August 15th, 2013 / 4:38 pm
Snippets

“Besides: to learn to use her mind’s energy against itself, she would have to add new content. Even if it was content that might eventually ease the burden of having content, at this point, she is so overwhelmed with the content she already has, she thinks she cannot take on any new content even if it’s promised that the new content will help her.” — from Evelyn Hampton’s “The End of Content” over at The Collagist; no one does clever and sad at the same time like Evelyn Hampton

2 Comments

  1. Jeremy Hopkins

      Yeah,
      It’s like technology is fucking it up for artists all over the place.
      It’s like technology ignores the fact we use words.
      It’s like technology doesn’t know who Ray Kurzweil is.
      It’s like technology has no idea what effect contemporary nutritional standards have on the brain’s capacity for self-awareness.

  2. deadgod

      A logical solution to the problem of having too much content might be to ask in a different way after the feeling itself of “too much” — the determination towards discontent.

      Is politically non-specific discontent a kind of spoiling of oneself? a luxuriation?

      Maybe those are the questions of a small serious man.

      But ‘small serious man’ sounds like viciously circular self-satisfying grievance.

      I don’t think reason ends. I think reasonable people end.

      Wanting reality regardless of its indifference to personal smallness–to ‘person’–: maybe that’s not… feasible.
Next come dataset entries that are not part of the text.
Relaxed crystal structures

Al2Si6C7O (Pmc21), relaxed in r2SCAN:
{"group": "Pmc2_1", "cell": {"a": 3.11, "b": 21.396, "c": 5.061}, "sites": [["O", "2a", 0, 0.0403, 0], ["Al", "2a", 0, 0.0442, 0.3794], ["C", "2b", 0.5, 0.9164, -0.0021], ["Al", "2b", 0.5, 0.9128, 0.3772], ["C", "2b", 0.5, 0.1706, 0.0223], ["Si", "2b", 0.5, 0.1681, 0.3936], ["C", "2a", 0, 0.2938, 0.0196], ["Si", "2a", 0, 0.2927, 0.3956], ["C", "2b", 0.5, 0.4177, 0.0195], ["Si", "2b", 0.5, 0.4171, 0.3955], ["C", "2a", 0, 0.7906, 0.0202], ["Si", "2a", 0, 0.7892, 0.3959], ["C", "2b", 0.5, 0.6661, 0.0196], ["Si", "2b", 0.5, 0.6653, 0.3956], ["C", "2a", 0, 0.5418, 0.0195], ["Si", "2a", 0, 0.5413, 0.3955]]}

Al2Si34C35O (Pmm2), relaxed in r2SCAN:
{"group": "Pmm2", "cell": {"a": 9.252, "b": 9.259, "c": 8.731}, "sites": [["O", "1a", 0, 0, -0.0161], ["Al", "2e", 0.1727, 0, 0.1287], ["Si", "2g", 0, 0.1734, 0.8674], ["C", "2e", 0.3381, 0, -0.0071], ["C", "2g", 0, 0.3305, 0.0008], ["C", "4i", 0.3335, 0.333, 0.0004], ["Si", "1c", 0.5, 0, 0.122], ["Si", "4i", 0.1677, 0.333, 0.1272], ["Si", "2h", 0.5, 0.3329, 0.1257], ["C", "4i", 0.1647, 0.1733, 0.2543], ["C", "2f", 0.1661, 0.5, 0.2493], ["C", "2h", 0.5, 0.1663, 0.25], ["C", "1d", 0.5, 0.5, 0.2506], ["Si", "2g", 0, 0.1692, 0.3763], ["Si", "1b", 0, 0.5, 0.3757], ["Si", "4i", 0.3323, 0.1675, 0.3747], ["Si", "2f", 0.3327, 0.5, 0.375], ["C", "1a", 0, 0, 0.4998], ["C", "2e", 0.3329, 0, 0.4996], ["C", "2g", 0, 0.3347, 0.5032], ["C", "4i", 0.3334, 0.3339, 0.5008], ["Si", "2e", 0.1665, 0, 0.6231], ["Si", "1c", 0.5, 0, 0.6241], ["Si", "4i", 0.167, 0.3346, 0.6253], ["Si", "2h", 0.5, 0.3344, 0.6249], ["C", "4i", 0.1667, 0.1655, 0.7509], ["C", "2f", 0.1673, 0.5, 0.752], ["C", "2h", 0.5, 0.1683, 0.7471], ["C", "1d", 0.5, 0.5, 0.751], ["Si", "1b", 0, 0.5, 0.8749], ["Si", "4i", 0.3356, 0.1663, 0.8749], ["Si", "2f", 0.3341, 0.5, 0.8766]]}

Si34B2C35O (Pmm2), relaxed in r2SCAN:
{"group": "Pmm2", "cell": {"a": 9.234, "b": 9.154, "c": 8.676}, "sites": [["O", "1a", 0, 0, -0.0361], ["B", "2e", 0.2052, 0, 0.1524], ["Si", "2g", 0, 0.1632, 0.8716], ["C", "2e", 0.3252, 0, 0.0128], ["C", "2g", 0, 0.328, 0.0009], ["C", "4i", 0.3336, 0.334, 0.0003], ["Si", "1c", 0.5, 0, 0.128], ["Si", "4i", 0.1681, 0.3285, 0.1245], ["Si", "2h", 0.5, 0.3337, 0.1254], ["C", "4i", 0.1694, 0.153, 0.2418], ["C", "2f", 0.1667, 0.5, 0.2488], ["C", "2h", 0.5, 0.1673, 0.2516], ["C", "1d", 0.5, 0.5, 0.2511], ["Si", "2g", 0, 0.1592, 0.3674], ["Si", "1b", 0, 0.5, 0.3729], ["Si", "4i", 0.3334, 0.1653, 0.3748], ["Si", "2f", 0.333, 0.5, 0.3749], ["C", "1a", 0, 0, 0.5011], ["C", "2e", 0.3345, 0, 0.5018], ["C", "2g", 0, 0.3299, 0.4948], ["C", "4i", 0.3327, 0.3324, 0.5002], ["Si", "2e", 0.1672, 0, 0.6245], ["Si", "1c", 0.5, 0, 0.6281], ["Si", "4i", 0.1656, 0.3321, 0.6234], ["Si", "2h", 0.5, 0.3313, 0.6263], ["C", "4i", 0.1669, 0.1659, 0.751], ["C", "2f", 0.1654, 0.5, 0.749], ["C", "2h", 0.5, 0.1647, 0.7555], ["C", "1d", 0.5, 0.5, 0.7493], ["Si", "1b", 0, 0.5, 0.8755], ["Si", "4i", 0.3316, 0.1649, 0.8805], ["Si", "2f", 0.3329, 0.5, 0.8741]]}

Al2Si34C35O (Amm2), relaxed in r2SCAN:
{"group": "Amm2", "cell": {"a": 27.776, "b": 6.165, "c": 8.735}, "sites": [["O", "2a", 0, 0, -0.0168], ["C", "2a", 0, 0, 0.4831], ["Al", "4d", 0, 0.2582, 0.1218], ["C", "8f", 0.058, 0.2488, 0.2512], ["Si", "4c", 0.0563, 0, 0.3739], ["Si", "4c", 0.059, 0, 0.8643], ["C", "4c", 0.1107, 0, 0.0012], ["C", "4c", 0.1122, 0, 0.5002], ["Si", "8f", 0.1122, 0.252, 0.1252], ["C", "8f", 0.1678, 0.2498, 0.2498], ["Si", "4c", 0.1674, 0, 0.3751], ["Si", "4c", 0.1673, 0, 0.8743], ["C", "4c", 0.2226, 0, 0.0002], ["C", "4c", 0.223, 0, 0.5], ["Si", "8f", 0.223, 0.2503, 0.1251], ["C", "8f", 0.2784, 0.25, 0.25], ["Si", "4c", 0.2784, 0, 0.375], ["Si", "4c", 0.2782, 0, 0.8748], ["C", "4c", 0.3336, 0, 0], ["C", "4c", 0.3338, 0, 0.5], ["Si", "8f", 0.3338, 0.2501, 0.125], ["C", "8f", 0.3892, 0.25, 0.25], ["Si", "4c", 0.3892, 0, 0.375], ["Si", "4c", 0.3891, 0, 0.8749], ["C", "4c", 0.4446, 0, 0], ["C", "4c", 0.4446, 0, 0.5], ["Si", "8f", 0.4446, 0.25, 0.125], ["C", "4e", 0.5, 0.25, 0.25], ["Si", "2b", 0.5, 0, 0.375], ["Si", "2b", 0.5, 0, 0.8749]]}

Al2Si34C35O (Pmm2), relaxed in r2SCAN:
{"group": "Pmm2", "cell": {"a": 9.252, "b": 18.516, "c": 4.366}, "sites": [["O", "1a", 0, 0, -0.0304], ["C", "2e", 0.3377, 0, -0.0186], ["Al", "2e", 0.1714, 0, 0.2485], ["Si", "1c", 0.5, 0, 0.2384], ["C", "4i", 0.1648, 0.0863, 0.5068], ["C", "2h", 0.5, 0.0842, 0.4908], ["Si", "2g", 0, 0.0887, 0.7348], ["Si", "4i", 0.3347, 0.0836, 0.7459], ["C", "2g", 0, 0.1662, 0.0054], ["C", "4i", 0.3335, 0.1671, -0.001], ["Si", "4i", 0.1679, 0.1677, 0.252], ["Si", "2h", 0.5, 0.1673, 0.2475], ["C", "4i", 0.1668, 0.251, 0.4999], ["C", "2h", 0.5, 0.2504, 0.4999], ["Si", "2g", 0, 0.2506, 0.749], ["Si", "4i", 0.3334, 0.2504, 0.7501], ["C", "2g", 0, 0.3334, 0.0005], ["C", "4i", 0.3334, 0.3337, 0.0002], ["Si", "4i", 0.1669, 0.3339, 0.2502], ["Si", "2h", 0.5, 0.3336, 0.2503], ["C", "4i", 0.1667, 0.417, 0.5002], ["C", "2h", 0.5, 0.4168, 0.5002], ["Si", "2g", 0, 0.4168, 0.7497], ["Si", "4i", 0.3334, 0.4168, 0.7501], ["C", "1b", 0, 0.5, 0.0003], ["C", "2f", 0.3333, 0.5, 0.0002], ["Si", "2f", 0.1667, 0.5, 0.2501], ["Si", "1d", 0.5, 0.5, 0.2501]]}

Al2Si34C35O (Pm), relaxed in r2SCAN:
{"group": "Pm", "cell": {"a": 5.345, "b": 9.259, "c": 15.113, "beta": 90.05}, "sites": [["O", "1a", 0.0201, 0, 0.9945], ["C", "2c", -0.0035, 0.331, 0.0003], ["C", "2c", 0.4954, 0.1717, 0.0026], ["C", "1b", 0.4989, 0.5, 0.0001], ["Al", "1a", 0.0026, 0, 0.1305], ["Si", "2c", -0.0022, 0.3341, 0.1268], ["Si", "2c", 0.5, 0.1685, 0.1271], ["Si", "1b", 0.4978, 0.5, 0.1261], ["C", "1a", 0.349, 0, 0.1675], ["C", "2c", 0.3299, 0.3346, 0.1675], ["C", "2c", 0.8279, 0.1741, 0.167], ["C", "1b", 0.8315, 0.5, 0.1664], ["Si", "1a", 0.3361, 0, 0.2911], ["Si", "2c", 0.3321, 0.3338, 0.2921], ["Si", "2c", 0.8326, 0.1675, 0.2911], ["Si", "1b", 0.8321, 0.5, 0.2918], ["C", "1a", 0.6683, 0, 0.3336], ["C", "2c", 0.6656, 0.3338, 0.3339], ["C", "2c", 0.1667, 0.1665, 0.3331], ["C", "1b", 0.1653, 0.5, 0.3338], ["Si", "1a", 0.6674, 0, 0.4579], ["Si", "2c", 0.6664, 0.3335, 0.4583], ["Si", "2c", 0.1666, 0.1666, 0.4577], ["Si", "1b", 0.1663, 0.5, 0.4582], ["C", "1a", 0.0003, 0, 0.4997], ["C", "2c", 0.0003, 0.3334, 0.4998], ["C", "2c", 0.5, 0.1666, 0.4998], ["C", "1b", 0.4996, 0.5, 0.5004], ["Si", "1a", 0.0001, 0, 0.6241], ["Si", "2c", 0.0003, 0.3335, 0.6242], ["Si", "2c", 0.5006, 0.1666, 0.6244], ["Si", "1b", 0.5003, 0.5, 0.6249], ["C", "1a", 0.3326, 0, 0.666], ["C", "2c", 0.3333, 0.3331, 0.6667], ["C", "2c", 0.8348, 0.1675, 0.6657], ["C", "1b", 0.8338, 0.5, 0.6666], ["Si", "1a", 0.3382, 0, 0.7904], ["Si", "2c", 0.3344, 0.3338, 0.7912], ["Si", "2c", 0.8327, 0.1663, 0.7902], ["Si", "1b", 0.833, 0.5, 0.7913], ["C", "1a", 0.671, 0, 0.8279], ["C", "2c", 0.6669, 0.3331, 0.8333], ["C", "2c", 0.1669, 0.1654, 0.8338], ["C", "1b", 0.1664, 0.5, 0.8334], ["Al", "1a", 0.6618, 0, 0.9563], ["Si", "2c", 0.6629, 0.3338, 0.9585], ["Si", "2c", 0.1786, 0.1745, 0.9565], ["Si", "1b", 0.1667, 0.5, 0.9583]]}

Al2Si34C35O (Amm2), relaxed in HSEsol:
{"group": "Amm2", "cell": {"a": 9.205, "b": 18.419, "c": 8.689}, "sites": [["O", "2a", 0, 0, -0.017], ["Al", "4c", 0.1726, 0, 0.1289], ["Si", "4d", 0, 0.0861, 0.8679], ["C", "4c", 0.3381, 0, -0.0072], ["C", "4d", 0, 0.1646, 0.0011], ["C", "8f", 0.3333, 0.1666, 0.0002], ["Si", "2b", 0.5, 0, 0.122], ["Si", "8f", 0.1676, 0.1668, 0.1271], ["Si", "4e", 0.5, 0.1664, 0.1255], ["C", "8f", 0.1648, 0.0869, 0.2547], ["C", "8f", 0.1667, 0.2507, 0.2508], ["C", "4e", 0.5, 0.0831, 0.2498], ["C", "4e", 0.5, 0.2496, 0.2508], ["Si", "4d", 0, 0.0848, 0.3763], ["Si", "4d", 0, 0.2505, 0.3753], ["Si", "8f", 0.3327, 0.0838, 0.3748], ["Si", "8f", 0.3334, 0.25, 0.3758], ["C", "2a", 0, 0, 0.4996], ["C", "4c", 0.3331, 0, 0.4995], ["C", "4d", 0, 0.168, 0.5031], ["C", "8f", 0.3335, 0.1669, 0.501], ["Si", "4c", 0.1666, 0, 0.6229], ["Si", "2b", 0.5, 0, 0.6242], ["Si", "8f", 0.167, 0.167, 0.6254], ["Si", "4e", 0.5, 0.1673, 0.625], ["C", "8f", 0.1666, 0.0826, 0.7506], ["C", "4e", 0.5, 0.0842, 0.7473], ["Si", "8f", 0.3355, 0.0832, 0.8747]]}

Al2Si34C35O (Fmm2), relaxed in r2SCAN:
{"group": "Fmm2", "cell": {"a": 18.506, "b": 18.515, "c": 8.732}, "sites": [["O", "4a", 0, 0, -0.0159], ["Al", "8d", 0.0866, 0, 0.1287], ["Si", "8c", 0, 0.0865, 0.8677], ["C", "4a", 0, 0, 0.4997], ["C", "8d", 0.1698, 0, -0.0069], ["C", "8c", 0, 0.1648, 0.001], ["C", "16e", 0.1665, 0.1667, -0.0001], ["Si", "8d", 0.2501, 0, 0.1231], ["Si", "16e", 0.0838, 0.1667, 0.127], ["Si", "16e", 0.2497, 0.1668, 0.1253], ["C", "16e", 0.0823, 0.0868, 0.2542], ["C", "16e", 0.0834, 0.2506, 0.2508], ["C", "16e", 0.2493, 0.0837, 0.2486], ["C", "8b", 0.25, 0.25, 0.2508], ["Si", "8c", 0, 0.0847, 0.376], ["Si", "8c", 0, 0.2503, 0.3753], ["Si", "16e", 0.166, 0.0838, 0.3748], ["Si", "16e", 0.1667, 0.25, 0.3758], ["C", "8d", 0.1659, 0, 0.4997], ["C", "8c", 0, 0.1678, 0.5032], ["C", "16e", 0.1669, 0.1667, 0.5014], ["Si", "8d", 0.0831, 0, 0.6231], ["Si", "16e", 0.0836, 0.1671, 0.6256], ["C", "16e", 0.0834, 0.0826, 0.751], ["Si", "16e", 0.1681, 0.0831, 0.8749]]}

      I think, rather than a factory, content can be a garden. A garden is an imposition on wilderness, but I think it can also be a discovery of the wild, a participation with the wild.

      Maybe gardens are steps ineluctably on the path to factories, and supposing that gardens are more natural than factories would be a destructively sentimental fantasy. And surely the gardener is not separable from content.

      But I think that content can be tended as a garden by a gardener who’s not a destroyer.